* _Exercise goal_
Lines with "r²SCAN" in them are to be located in the listing below and copied.

** Opening Data to use block **

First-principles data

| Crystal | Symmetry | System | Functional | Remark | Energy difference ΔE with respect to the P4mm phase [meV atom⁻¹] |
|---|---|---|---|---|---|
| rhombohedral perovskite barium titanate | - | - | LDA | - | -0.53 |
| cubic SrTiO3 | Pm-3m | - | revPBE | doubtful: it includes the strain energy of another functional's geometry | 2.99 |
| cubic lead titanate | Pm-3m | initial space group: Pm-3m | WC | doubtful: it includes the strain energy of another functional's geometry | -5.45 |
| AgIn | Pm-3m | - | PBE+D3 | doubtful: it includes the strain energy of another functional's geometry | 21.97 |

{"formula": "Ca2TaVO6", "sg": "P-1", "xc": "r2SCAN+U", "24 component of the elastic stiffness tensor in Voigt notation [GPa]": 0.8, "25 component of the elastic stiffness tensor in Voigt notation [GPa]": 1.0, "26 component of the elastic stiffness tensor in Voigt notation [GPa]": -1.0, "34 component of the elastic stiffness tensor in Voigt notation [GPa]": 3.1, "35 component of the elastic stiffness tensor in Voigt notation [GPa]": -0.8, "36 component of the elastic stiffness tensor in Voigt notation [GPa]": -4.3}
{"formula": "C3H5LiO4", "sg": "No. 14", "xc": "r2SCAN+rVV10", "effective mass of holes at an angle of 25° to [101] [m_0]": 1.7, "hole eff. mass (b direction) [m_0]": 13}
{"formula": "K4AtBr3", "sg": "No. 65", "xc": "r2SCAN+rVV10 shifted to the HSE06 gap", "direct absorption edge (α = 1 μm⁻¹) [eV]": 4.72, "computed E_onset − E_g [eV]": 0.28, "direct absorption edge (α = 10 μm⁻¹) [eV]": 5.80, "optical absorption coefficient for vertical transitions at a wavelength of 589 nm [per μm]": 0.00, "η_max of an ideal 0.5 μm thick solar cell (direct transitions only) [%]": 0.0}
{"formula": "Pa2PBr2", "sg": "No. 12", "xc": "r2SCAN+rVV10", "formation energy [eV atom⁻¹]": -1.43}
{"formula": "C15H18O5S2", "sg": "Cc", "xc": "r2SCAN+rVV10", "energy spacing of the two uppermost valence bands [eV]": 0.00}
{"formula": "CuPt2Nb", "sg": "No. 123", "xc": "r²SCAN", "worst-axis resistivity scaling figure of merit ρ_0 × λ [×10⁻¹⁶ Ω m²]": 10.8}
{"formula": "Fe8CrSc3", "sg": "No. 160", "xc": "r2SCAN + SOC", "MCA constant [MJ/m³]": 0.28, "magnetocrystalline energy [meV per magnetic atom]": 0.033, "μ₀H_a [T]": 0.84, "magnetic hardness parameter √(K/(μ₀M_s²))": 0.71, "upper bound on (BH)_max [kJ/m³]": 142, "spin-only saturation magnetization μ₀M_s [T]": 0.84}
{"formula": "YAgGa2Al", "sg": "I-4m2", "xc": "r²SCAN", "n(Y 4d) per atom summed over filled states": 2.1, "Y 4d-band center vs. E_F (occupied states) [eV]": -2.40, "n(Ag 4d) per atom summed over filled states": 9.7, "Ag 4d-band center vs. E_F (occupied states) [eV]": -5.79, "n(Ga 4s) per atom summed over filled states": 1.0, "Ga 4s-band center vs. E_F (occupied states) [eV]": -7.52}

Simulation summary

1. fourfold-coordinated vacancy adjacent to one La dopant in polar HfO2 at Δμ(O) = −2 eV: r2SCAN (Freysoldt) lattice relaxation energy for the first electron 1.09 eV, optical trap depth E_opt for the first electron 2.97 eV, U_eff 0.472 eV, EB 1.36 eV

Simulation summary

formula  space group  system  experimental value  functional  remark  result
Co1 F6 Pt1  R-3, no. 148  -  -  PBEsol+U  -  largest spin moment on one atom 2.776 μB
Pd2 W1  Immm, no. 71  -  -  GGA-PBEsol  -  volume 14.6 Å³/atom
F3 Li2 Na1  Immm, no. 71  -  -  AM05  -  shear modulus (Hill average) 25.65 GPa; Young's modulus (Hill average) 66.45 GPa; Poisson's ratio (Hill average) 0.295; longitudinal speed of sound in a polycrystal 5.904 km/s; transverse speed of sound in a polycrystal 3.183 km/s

** Closing Data to use block **

* _Solution for this problem_
{"formula": "CuPt2Nb", "sg": "No. 123", "xc": "r²SCAN", "worst-axis resistivity scaling figure of merit ρ_0 × λ [×10⁻¹⁶ Ω m²]": 10.8}
{"formula": "YAgGa2Al", "sg": "I-4m2", "xc": "r²SCAN", "n(Y 4d) per atom summed over filled states": 2.1, "Y 4d-band center vs. E_F (occupied states) [eV]": -2.40, "n(Ag 4d) per atom summed over filled states": 9.7, "Ag 4d-band center vs. E_F (occupied states) [eV]": -5.79, "n(Ga 4s) per atom summed over filled states": 1.0, "Ga 4s-band center vs. E_F (occupied states) [eV]": -7.52}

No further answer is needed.